YOUR OBJECTIVE ▸ Using the article on feedback loop and tuning best practices, explain in one to three sentences why a team with limited resources should begin by labeling confirmed fraud.

Skip to content

Feedback loop and tuning best practices

This article provides guidance for building an effective labeling and tuning practice. For an overview of how the feedback loop works and why each stage matters, see Why feedback and tuning matter.

1. Start with a clear objective

Before starting a labeling or tuning program, define what you want to improve. A clear objective helps determine which action types should be labeled first, which tuning controls to adjust, and which KPIs should be monitored. Examples include:

  • Reducing account takeover at login
  • Preventing fraudulent new account creation
  • Improving fraud prevention at transaction time
  • Reducing friction for legitimate users
  • Improving investigator efficiency
Label the action types you want to improve

The most useful labels are the ones tied directly to the business decision you want to optimize:

  • If the priority is detecting account takeover earlier, focus on login actions
  • If the priority is transaction fraud, focus on transaction actions
  • If the priority is new account opening protection, focus on registration actions
Prioritize labeling confirmed fraud

If your team resources are limited, begin with the confirmed fraud since labeling such events typically provides the highest value for tuning, especially during the early stages of deployment. As the program matures, expand to include high-confidence suspected fraud, confirmed legitimate outcomes, and broader coverage of deny and challenge decisions.

Measure legitimate friction, not only fraud capture

An effective feedback loop should improve both fraud prevention and customer experience. That means tracking not only what fraud was caught, but also which legitimate users were challenged or denied, whether trusted users are being recognized effectively, and whether investigation teams are reviewing the right cases. Confirmed legitimate labels are especially useful for improving trust recognition and reducing false positives.

Recommended practice

Align on your primary fraud use case, the relevant decision points, and the success metrics before expanding the feedback program.

Example

A financial institution wants to reduce account takeover at login. They define:

  • Primary objective: Reduce account takeover at login
  • Decision point: Login events
  • Success metrics: Fraud capture at login, challenge rate, false positives on legitimate users

Based on this, they prioritize labeling login actions (rather than transactions), focus on confirmed fraud and reviewed challenge/deny outcomes at login, and tune thresholds and challenge recommendations specifically for login flows. This focused approach improves early detection without unnecessarily increasing friction in other parts of the user journey.

DATASET RECORDS ▸
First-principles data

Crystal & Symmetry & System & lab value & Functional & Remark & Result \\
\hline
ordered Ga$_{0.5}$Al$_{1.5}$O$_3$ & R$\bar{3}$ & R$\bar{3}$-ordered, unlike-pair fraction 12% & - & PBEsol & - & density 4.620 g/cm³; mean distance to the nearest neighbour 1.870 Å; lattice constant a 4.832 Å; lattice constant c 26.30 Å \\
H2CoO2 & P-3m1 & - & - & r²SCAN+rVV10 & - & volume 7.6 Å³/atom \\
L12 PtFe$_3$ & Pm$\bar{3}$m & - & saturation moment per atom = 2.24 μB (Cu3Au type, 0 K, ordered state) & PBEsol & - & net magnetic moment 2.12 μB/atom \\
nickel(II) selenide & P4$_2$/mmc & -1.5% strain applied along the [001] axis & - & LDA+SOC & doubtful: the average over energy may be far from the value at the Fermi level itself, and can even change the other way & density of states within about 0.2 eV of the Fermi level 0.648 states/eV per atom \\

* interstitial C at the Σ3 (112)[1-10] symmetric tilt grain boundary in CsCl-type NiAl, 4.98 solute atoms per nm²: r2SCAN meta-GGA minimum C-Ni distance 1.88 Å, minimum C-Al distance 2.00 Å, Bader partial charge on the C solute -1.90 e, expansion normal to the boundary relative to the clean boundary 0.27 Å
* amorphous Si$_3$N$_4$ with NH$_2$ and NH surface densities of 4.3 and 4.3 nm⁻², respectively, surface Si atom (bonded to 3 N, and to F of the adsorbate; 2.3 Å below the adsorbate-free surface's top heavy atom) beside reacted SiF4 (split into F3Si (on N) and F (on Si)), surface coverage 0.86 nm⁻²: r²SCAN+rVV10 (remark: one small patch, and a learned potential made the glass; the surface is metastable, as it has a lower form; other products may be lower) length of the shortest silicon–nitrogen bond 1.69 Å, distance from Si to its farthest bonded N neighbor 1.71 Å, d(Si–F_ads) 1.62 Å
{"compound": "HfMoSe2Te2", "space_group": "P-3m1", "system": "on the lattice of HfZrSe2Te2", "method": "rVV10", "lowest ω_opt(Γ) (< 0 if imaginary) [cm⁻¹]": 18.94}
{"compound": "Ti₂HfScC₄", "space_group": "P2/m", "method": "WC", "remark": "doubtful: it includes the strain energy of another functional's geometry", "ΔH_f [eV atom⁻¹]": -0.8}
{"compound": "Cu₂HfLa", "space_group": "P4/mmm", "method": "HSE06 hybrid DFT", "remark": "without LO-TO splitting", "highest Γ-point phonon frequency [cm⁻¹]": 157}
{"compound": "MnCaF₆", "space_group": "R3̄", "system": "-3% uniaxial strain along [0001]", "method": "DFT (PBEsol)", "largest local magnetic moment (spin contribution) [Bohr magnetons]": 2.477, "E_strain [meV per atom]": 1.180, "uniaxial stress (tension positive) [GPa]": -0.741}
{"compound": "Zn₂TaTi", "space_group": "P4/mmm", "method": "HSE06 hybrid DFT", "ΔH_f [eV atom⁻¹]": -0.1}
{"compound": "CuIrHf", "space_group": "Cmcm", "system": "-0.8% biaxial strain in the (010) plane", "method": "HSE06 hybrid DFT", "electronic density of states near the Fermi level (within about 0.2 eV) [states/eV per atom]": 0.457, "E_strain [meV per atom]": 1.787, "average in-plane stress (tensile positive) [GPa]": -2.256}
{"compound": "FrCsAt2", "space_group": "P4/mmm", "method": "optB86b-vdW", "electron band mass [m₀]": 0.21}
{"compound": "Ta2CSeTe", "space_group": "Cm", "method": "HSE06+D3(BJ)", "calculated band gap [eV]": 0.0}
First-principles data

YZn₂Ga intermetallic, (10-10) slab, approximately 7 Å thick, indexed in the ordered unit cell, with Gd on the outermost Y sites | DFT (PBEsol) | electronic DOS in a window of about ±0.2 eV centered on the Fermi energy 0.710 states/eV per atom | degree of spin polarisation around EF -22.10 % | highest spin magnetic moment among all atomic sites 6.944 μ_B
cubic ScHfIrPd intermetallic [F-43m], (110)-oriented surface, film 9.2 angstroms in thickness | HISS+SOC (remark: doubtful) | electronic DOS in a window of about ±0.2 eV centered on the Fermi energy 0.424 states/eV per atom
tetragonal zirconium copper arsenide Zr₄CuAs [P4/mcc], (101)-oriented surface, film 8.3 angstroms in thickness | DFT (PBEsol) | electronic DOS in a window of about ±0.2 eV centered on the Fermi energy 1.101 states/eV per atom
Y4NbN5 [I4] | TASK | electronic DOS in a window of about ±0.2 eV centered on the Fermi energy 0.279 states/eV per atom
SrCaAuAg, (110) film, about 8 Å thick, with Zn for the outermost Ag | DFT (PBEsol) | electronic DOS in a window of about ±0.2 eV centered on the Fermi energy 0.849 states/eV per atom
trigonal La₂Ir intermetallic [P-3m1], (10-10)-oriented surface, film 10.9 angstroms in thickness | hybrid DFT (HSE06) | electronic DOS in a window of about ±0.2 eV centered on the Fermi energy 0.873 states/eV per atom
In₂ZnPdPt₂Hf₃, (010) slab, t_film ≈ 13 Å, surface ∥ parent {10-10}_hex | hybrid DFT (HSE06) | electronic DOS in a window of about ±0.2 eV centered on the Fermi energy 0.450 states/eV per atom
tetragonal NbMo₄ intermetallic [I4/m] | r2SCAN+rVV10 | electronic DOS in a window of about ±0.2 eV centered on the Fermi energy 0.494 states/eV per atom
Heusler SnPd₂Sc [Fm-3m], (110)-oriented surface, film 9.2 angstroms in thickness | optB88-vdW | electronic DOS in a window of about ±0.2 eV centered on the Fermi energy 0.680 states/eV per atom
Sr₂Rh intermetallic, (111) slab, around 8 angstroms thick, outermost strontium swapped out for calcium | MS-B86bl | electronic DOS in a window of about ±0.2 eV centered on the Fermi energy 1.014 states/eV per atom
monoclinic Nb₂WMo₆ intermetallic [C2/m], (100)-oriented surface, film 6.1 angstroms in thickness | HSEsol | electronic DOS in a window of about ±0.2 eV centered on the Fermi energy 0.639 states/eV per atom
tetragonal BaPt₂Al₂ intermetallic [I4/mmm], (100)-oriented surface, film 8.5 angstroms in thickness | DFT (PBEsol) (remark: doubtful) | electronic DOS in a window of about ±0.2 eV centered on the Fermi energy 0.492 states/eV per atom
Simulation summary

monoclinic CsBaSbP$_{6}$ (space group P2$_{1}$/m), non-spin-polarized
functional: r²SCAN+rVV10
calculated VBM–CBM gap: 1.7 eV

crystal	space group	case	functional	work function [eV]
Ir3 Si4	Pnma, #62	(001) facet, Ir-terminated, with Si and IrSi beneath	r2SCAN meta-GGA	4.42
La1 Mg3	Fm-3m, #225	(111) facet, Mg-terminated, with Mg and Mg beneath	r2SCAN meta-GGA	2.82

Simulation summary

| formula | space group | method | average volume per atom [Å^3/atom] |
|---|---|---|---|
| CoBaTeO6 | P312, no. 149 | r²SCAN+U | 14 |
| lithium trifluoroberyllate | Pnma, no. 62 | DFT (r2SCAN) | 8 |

==

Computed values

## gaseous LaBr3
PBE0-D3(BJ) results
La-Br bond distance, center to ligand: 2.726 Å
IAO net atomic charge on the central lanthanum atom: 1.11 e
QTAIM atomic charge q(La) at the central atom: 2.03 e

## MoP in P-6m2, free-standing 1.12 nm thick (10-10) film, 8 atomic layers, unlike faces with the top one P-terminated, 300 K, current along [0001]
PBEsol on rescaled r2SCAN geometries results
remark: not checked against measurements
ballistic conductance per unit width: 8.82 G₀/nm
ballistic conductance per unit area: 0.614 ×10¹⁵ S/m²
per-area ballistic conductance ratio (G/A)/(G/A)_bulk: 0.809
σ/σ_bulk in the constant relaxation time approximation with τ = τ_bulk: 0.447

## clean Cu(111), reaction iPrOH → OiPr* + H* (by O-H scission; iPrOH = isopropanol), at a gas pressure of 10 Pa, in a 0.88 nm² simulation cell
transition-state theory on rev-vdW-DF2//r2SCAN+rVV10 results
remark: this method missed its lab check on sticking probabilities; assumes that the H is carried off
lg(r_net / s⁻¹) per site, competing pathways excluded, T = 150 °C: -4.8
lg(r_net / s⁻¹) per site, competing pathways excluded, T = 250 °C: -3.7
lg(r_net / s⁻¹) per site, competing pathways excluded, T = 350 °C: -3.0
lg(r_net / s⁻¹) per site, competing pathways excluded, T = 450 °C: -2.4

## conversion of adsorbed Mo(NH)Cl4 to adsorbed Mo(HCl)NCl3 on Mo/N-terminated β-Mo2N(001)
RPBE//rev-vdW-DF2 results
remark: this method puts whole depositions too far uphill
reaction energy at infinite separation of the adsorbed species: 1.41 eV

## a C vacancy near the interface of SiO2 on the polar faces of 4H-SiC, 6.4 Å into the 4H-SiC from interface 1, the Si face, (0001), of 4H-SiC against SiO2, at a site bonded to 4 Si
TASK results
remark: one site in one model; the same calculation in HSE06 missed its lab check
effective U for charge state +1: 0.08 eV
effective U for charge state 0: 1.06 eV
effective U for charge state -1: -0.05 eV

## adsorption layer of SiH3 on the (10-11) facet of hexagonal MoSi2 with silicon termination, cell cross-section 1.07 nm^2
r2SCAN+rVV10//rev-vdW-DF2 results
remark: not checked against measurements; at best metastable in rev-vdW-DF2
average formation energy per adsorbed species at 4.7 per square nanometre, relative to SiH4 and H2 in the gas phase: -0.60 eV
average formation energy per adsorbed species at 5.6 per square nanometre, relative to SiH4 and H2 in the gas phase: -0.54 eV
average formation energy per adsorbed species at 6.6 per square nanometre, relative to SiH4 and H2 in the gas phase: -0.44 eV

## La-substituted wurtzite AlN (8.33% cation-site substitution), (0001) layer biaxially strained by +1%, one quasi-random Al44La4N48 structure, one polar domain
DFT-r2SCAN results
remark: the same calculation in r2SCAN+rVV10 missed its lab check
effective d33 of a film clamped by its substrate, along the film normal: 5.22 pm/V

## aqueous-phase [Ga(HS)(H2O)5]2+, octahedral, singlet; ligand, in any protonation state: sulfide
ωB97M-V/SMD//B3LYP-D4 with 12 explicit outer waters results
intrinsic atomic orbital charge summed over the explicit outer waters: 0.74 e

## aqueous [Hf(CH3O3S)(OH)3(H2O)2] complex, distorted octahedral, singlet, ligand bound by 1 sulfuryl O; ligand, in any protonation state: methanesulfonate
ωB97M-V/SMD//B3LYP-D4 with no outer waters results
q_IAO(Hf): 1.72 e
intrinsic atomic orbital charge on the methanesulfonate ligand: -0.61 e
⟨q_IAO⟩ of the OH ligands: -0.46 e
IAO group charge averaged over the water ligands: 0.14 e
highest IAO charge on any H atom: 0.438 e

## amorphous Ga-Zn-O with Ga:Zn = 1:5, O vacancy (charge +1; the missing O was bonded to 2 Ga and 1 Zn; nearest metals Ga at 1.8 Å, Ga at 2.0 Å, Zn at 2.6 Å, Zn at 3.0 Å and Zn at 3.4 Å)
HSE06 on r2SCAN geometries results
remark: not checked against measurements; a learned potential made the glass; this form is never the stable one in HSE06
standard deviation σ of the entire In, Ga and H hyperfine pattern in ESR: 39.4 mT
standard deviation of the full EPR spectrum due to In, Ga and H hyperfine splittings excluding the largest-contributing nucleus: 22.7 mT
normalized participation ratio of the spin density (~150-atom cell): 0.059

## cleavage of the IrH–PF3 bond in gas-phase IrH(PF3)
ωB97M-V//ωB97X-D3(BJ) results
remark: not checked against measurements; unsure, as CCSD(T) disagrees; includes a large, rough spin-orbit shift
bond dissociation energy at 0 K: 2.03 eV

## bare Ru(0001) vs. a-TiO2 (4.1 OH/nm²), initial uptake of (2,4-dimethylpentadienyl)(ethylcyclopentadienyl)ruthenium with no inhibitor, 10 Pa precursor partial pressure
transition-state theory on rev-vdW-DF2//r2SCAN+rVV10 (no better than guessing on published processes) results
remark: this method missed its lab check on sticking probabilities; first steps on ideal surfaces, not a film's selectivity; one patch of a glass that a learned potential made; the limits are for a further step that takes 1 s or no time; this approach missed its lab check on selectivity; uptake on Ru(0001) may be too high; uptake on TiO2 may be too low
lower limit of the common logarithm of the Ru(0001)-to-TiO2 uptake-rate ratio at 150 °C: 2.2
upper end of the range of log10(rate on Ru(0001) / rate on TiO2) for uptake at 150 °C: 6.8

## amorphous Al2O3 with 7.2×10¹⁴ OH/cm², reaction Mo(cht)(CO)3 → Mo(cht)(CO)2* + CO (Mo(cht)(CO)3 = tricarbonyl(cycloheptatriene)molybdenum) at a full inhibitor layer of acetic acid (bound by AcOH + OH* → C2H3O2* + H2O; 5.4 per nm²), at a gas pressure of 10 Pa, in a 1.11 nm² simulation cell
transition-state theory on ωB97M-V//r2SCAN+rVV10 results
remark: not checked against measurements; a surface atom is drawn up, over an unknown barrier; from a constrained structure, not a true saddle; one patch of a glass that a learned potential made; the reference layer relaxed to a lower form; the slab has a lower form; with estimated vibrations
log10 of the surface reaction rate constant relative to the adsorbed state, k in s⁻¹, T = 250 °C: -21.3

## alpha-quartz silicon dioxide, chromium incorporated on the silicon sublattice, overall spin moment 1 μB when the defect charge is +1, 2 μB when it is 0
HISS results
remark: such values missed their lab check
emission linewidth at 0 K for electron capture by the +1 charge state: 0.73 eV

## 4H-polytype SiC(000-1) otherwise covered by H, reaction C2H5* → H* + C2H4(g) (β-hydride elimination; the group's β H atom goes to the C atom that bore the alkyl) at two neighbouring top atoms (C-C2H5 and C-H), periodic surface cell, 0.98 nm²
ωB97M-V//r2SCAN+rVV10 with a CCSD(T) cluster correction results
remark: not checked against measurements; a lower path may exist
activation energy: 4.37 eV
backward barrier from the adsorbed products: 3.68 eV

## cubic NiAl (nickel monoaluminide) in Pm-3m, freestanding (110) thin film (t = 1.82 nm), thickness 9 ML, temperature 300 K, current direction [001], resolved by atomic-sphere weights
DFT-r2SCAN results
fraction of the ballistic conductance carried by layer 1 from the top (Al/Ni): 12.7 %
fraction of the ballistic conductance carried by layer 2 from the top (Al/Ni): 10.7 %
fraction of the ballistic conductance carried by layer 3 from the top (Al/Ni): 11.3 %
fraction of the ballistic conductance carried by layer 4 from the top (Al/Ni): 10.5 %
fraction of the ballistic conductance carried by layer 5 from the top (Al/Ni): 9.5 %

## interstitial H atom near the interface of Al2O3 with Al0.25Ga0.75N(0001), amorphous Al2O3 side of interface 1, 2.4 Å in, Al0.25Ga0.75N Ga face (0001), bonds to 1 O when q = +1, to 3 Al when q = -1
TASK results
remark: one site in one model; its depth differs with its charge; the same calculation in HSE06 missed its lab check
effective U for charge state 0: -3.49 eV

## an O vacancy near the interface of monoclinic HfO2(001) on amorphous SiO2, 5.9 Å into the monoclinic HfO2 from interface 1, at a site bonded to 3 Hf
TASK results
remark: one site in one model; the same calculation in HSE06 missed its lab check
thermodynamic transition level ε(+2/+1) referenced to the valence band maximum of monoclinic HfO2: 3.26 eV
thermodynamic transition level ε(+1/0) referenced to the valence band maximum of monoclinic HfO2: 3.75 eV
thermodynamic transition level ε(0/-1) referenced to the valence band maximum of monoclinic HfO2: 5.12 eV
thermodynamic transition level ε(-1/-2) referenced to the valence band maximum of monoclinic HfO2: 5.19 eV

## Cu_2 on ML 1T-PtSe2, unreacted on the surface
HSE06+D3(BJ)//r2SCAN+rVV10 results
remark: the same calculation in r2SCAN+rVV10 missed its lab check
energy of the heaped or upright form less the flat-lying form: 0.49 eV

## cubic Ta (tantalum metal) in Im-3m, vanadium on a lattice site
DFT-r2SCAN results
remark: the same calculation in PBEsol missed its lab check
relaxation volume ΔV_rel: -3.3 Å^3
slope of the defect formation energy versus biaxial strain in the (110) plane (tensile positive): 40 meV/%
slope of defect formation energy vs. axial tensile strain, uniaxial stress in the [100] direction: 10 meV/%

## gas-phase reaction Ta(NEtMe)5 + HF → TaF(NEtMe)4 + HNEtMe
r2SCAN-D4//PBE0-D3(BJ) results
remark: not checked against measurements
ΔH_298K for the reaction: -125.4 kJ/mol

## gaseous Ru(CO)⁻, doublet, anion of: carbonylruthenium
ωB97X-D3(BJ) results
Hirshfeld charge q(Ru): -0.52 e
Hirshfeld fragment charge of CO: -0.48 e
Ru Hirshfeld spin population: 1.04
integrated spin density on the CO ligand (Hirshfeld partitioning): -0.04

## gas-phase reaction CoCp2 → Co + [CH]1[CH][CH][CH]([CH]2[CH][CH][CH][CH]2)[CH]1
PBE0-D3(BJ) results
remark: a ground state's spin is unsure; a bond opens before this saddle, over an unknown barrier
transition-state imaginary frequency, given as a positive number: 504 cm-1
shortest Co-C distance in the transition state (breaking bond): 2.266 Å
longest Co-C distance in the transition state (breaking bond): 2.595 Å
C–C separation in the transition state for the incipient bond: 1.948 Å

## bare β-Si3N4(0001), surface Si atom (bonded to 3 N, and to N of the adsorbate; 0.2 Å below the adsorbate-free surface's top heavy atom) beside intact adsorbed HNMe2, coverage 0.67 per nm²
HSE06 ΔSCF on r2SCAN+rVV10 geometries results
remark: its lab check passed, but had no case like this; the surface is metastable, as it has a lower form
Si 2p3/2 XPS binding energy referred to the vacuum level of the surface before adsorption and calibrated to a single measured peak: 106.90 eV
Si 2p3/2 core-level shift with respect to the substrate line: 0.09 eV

EXERCISE RESPONSE ▸ Labeling confirmed fraud events typically provides the highest value for tuning, especially during the early stages of deployment.